**REQUIRED WORK**
Repeat exactly the opening lines of the records, ending with the line that contains "0.260 states/eV per atom & - \\".

- Opening Delimiter -

Computed values

formula & space group & case & functional & remark & result & measured \\
\hline
TiZn$_{2}$Si & P4/mmm, #123 & - & HSE & - & density of states N(E) averaged over approximately E$_{F}$ ± 0.2 eV 0.207 states/eV per atom; mean Fermi velocity ⟨v$_{F}$⟩ 8.525 10⁵ m/s; modulus of rigidity (Hill average) 80.74 GPa; VRH Young's modulus 198.9 GPa; elastic modulus C$_{11}$ 236.8 GPa; elastic modulus C$_{12}$ 76.76 GPa & - \\
TiNbVBi & I4/mmm, #139 & +0.5% biaxial strain in the (100) plane & r2SCAN+SOC & - & density of states N(E) averaged over approximately E$_{F}$ ± 0.2 eV 0.714 states/eV per atom & - \\
CaMgGe3 & Pmn21 & - & optB88-vdW & - & density of states N(E) averaged over approximately E$_{F}$ ± 0.2 eV 0.161 states/eV per atom & - \\
Y$_{2}$PtP & Amm2, #38 & - & GGA-PBEsol & - & density of states N(E) averaged over approximately E$_{F}$ ± 0.2 eV 0.502 states/eV per atom; mean Fermi velocity ⟨v$_{F}$⟩ 3.867 10⁵ m/s; modulus of rigidity (Hill average) 55.16 GPa; VRH Young's modulus 141.8 GPa; free-carrier plasma energy averaged over all directions 3.501 eV; directionally averaged resistivity–mean free path product 19.89 10⁻¹⁶ Ω m² & - \\
L12 TiAl3 & Pm-3m & +0.5% uniaxial strain along [110] & GW (G₀W₀@PBE) & - & density of states N(E) averaged over approximately E$_{F}$ ± 0.2 eV 0.622 states/eV per atom; mean Fermi velocity ⟨v$_{F}$⟩ 5.239 10⁵ m/s & - \\
MoP & P-6m2 & +2.4% uniaxial strain along [1-100] & HSE & - & density of states N(E) averaged over approximately E$_{F}$ ± 0.2 eV 0.307 states/eV per atom; mean Fermi velocity ⟨v$_{F}$⟩ 7.513 10⁵ m/s; E$_{strained}$ − E$_{unstrained}$ 8.283 meV per atom; uniaxial stress (+ tensile, − compressive) 7.746 GPa & - \\
Ni$_{2}$AlGa & P4/mmm, #123 & - & r²SCAN & - & density of states N(E) averaged over approximately E$_{F}$ ± 0.2 eV 0.415 states/eV per atom; mean Fermi velocity ⟨v$_{F}$⟩ 6.836 10⁵ m/s & - \\
Ba$_{2}$Zn$_{4}$Bi$_{3}$P & C222, #21 & +3% biaxial strain in the (001) plane & optB88-vdW & doubtful & density of states N(E) averaged over approximately E$_{F}$ ± 0.2 eV 0.260 states/eV per atom & - \\
TaVGa & Imma, #74 & +0.5% biaxial strain in the (100) plane & r²SCAN & - & density of states N(E) averaged over approximately E$_{F}$ ± 0.2 eV 0.680 states/eV per atom; E$_{strained}$ − E$_{unstrained}$ 0.818 meV per atom; ⟨σ$_{∥}$⟩ (tension positive) 1.717 GPa & - \\
Mg4YSc3Ir2 & Amm2 & -0.75% biaxial strain in the (010) plane & GGA-PBEsol & doubtful & density of states N(E) averaged over approximately E$_{F}$ ± 0.2 eV 0.529 states/eV per atom & - \\
YScZn4 & C2/m & - & GGA-PBEsol & - & density of states N(E) averaged over approximately E$_{F}$ ± 0.2 eV 0.699 states/eV per atom; modulus of rigidity (Hill average) 35.52 GPa; VRH Young's modulus 92.23 GPa; Hill-averaged Poisson ratio 0.298; polycrystalline longitudinal elastic wave velocity v$_{l}$ 4.456 km/s; speed of sound (shear waves, polycrystal) 2.389 km/s & - \\
TaNiGa & P$\bar{6}$m2, #187 & - & GGA-PBEsol & - & density of states N(E) averaged over approximately E$_{F}$ ± 0.2 eV 0.757 states/eV per atom; mean Fermi velocity ⟨v$_{F}$⟩ 2.869 10⁵ m/s; modulus of rigidity (Hill average) 95.03 GPa; VRH Young's modulus 246.3 GPa; elastic modulus C$_{11}$ 346.2 GPa; elastic modulus C$_{12}$ 149.0 GPa & - \\
L12 Ni$_{3}$Co & Pm$\bar{3}$m, #221 & - & GGA-PBEsol & - & density of states N(E) averaged over approximately E$_{F}$ ± 0.2 eV 1.505 states/eV per atom; mean Fermi velocity ⟨v$_{F}$⟩ 2.223 10⁵ m/s; spin polarisation near the Fermi level -78.79 %; maximum local spin moment 1.701 μ_B & Ni3Co (alloy, Fm-3m): ordered moment = 1.9 μB (for Co, neutron diffuse scattering) \\
YScPt$_{4}$Al$_{2}$ & P$\bar{6}$m2, #187 & - & HSE & - & density of states N(E) averaged over approximately E$_{F}$ ± 0.2 eV 0.441 states/eV per atom & - \\
La3In2 & Immm & - & HSE & - & density of states N(E) averaged over approximately E$_{F}$ ± 0.2 eV 0.647 states/eV per atom; modulus of rigidity (Hill average) 23.12 GPa; VRH Young's modulus 58.64 GPa; Hill-averaged Poisson ratio 0.268; polycrystalline longitudinal elastic wave velocity v$_{l}$ 3.320 km/s; speed of sound (shear waves, polycrystal) 1.869 km/s & - \\
Mo2Ru & I4/mmm & - & HSEsol & - & density of states N(E) averaged over approximately E$_{F}$ ± 0.2 eV 0.831 states/eV per atom; mean Fermi velocity ⟨v$_{F}$⟩ 5.637 10⁵ m/s & - \\
MgHg$_{3}$RhNi & C2/m, #12 & at 12 GPa & GGA-PBEsol & - & density of states N(E) averaged over approximately E$_{F}$ ± 0.2 eV 0.405 states/eV per atom & - \\
RuPt & P4/nmm, #129 & - & r²SCAN & - & density of states N(E) averaged over approximately E$_{F}$ ± 0.2 eV 0.820 states/eV per atom; mean Fermi velocity ⟨v$_{F}$⟩ 5.652 10⁵ m/s; free-carrier plasma energy averaged over all directions 7.638 eV; in-plane Drude plasma frequency 8.372 eV; unscreened plasma frequency along c 5.900 eV; directionally averaged resistivity–mean free path product 5.551 10⁻¹⁶ Ω m² & - \\
La$_{2}$NiAg & R3m, #160 & - & vdW-DF & - & density of states N(E) averaged over approximately E$_{F}$ ± 0.2 eV 0.908 states/eV per atom; mean Fermi velocity ⟨v$_{F}$⟩ 2.752 10⁵ m/s & - \\
HfCu & P4/nmm, #129 & - & LDA & - & density of states N(E) averaged over approximately E$_{F}$ ± 0.2 eV 0.540 states/eV per atom; mean Fermi velocity ⟨v$_{F}$⟩ 4.850 10⁵ m/s & - \\
CoCu$_{2}$In$_{2}$ & P3m1, #156 & at 16 GPa & WC & - & density of states N(E) averaged over approximately E$_{F}$ ± 0.2 eV 0.657 states/eV per atom; maximum local spin moment 0.000 μ_B & - \\
CaY$_{2}$Te$_{3}$ & P$\bar{3}$m1, #164 & - & r2SCAN+rVV10 & - & density of states N(E) averaged over approximately E$_{F}$ ± 0.2 eV 0.383 states/eV per atom & - \\
Pb$_{2}$HgSnSe$_{4}$ & P2/m, #10 & - & HISS & - & density of states N(E) averaged over approximately E$_{F}$ ± 0.2 eV 0.045 states/eV per atom & - \\
InGaAl2N3Sb & Pm & - & GGA-PBEsol & - & density of states N(E) averaged over approximately E$_{F}$ ± 0.2 eV 0.196 states/eV per atom & - \\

- Closing Delimiter -

**TASK RESPONSE**
Computed values

formula & space group & case & functional & remark & result & measured \\
\hline
TiZn$_{2}$Si & P4/mmm, #123 & - & HSE & - & density of states N(E) averaged over approximately E$_{F}$ ± 0.2 eV 0.207 states/eV per atom; mean Fermi velocity ⟨v$_{F}$⟩ 8.525 10⁵ m/s; modulus of rigidity (Hill average) 80.74 GPa; VRH Young's modulus 198.9 GPa; elastic modulus C$_{11}$ 236.8 GPa; elastic modulus C$_{12}$ 76.76 GPa & - \\
TiNbVBi & I4/mmm, #139 & +0.5% biaxial strain in the (100) plane & r2SCAN+SOC & - & density of states N(E) averaged over approximately E$_{F}$ ± 0.2 eV 0.714 states/eV per atom & - \\
CaMgGe3 & Pmn21 & - & optB88-vdW & - & density of states N(E) averaged over approximately E$_{F}$ ± 0.2 eV 0.161 states/eV per atom & - \\
Y$_{2}$PtP & Amm2, #38 & - & GGA-PBEsol & - & density of states N(E) averaged over approximately E$_{F}$ ± 0.2 eV 0.502 states/eV per atom; mean Fermi velocity ⟨v$_{F}$⟩ 3.867 10⁵ m/s; modulus of rigidity (Hill average) 55.16 GPa; VRH Young's modulus 141.8 GPa; free-carrier plasma energy averaged over all directions 3.501 eV; directionally averaged resistivity–mean free path product 19.89 10⁻¹⁶ Ω m² & - \\
L12 TiAl3 & Pm-3m & +0.5% uniaxial strain along [110] & GW (G₀W₀@PBE) & - & density of states N(E) averaged over approximately E$_{F}$ ± 0.2 eV 0.622 states/eV per atom; mean Fermi velocity ⟨v$_{F}$⟩ 5.239 10⁵ m/s & - \\
MoP & P-6m2 & +2.4% uniaxial strain along [1-100] & HSE & - & density of states N(E) averaged over approximately E$_{F}$ ± 0.2 eV 0.307 states/eV per atom; mean Fermi velocity ⟨v$_{F}$⟩ 7.513 10⁵ m/s; E$_{strained}$ − E$_{unstrained}$ 8.283 meV per atom; uniaxial stress (+ tensile, − compressive) 7.746 GPa & - \\
Ni$_{2}$AlGa & P4/mmm, #123 & - & r²SCAN & - & density of states N(E) averaged over approximately E$_{F}$ ± 0.2 eV 0.415 states/eV per atom; mean Fermi velocity ⟨v$_{F}$⟩ 6.836 10⁵ m/s & - \\
Ba$_{2}$Zn$_{4}$Bi$_{3}$P & C222, #21 & +3% biaxial strain in the (001) plane & optB88-vdW & doubtful & density of states N(E) averaged over approximately E$_{F}$ ± 0.2 eV 0.260 states/eV per atom & - \\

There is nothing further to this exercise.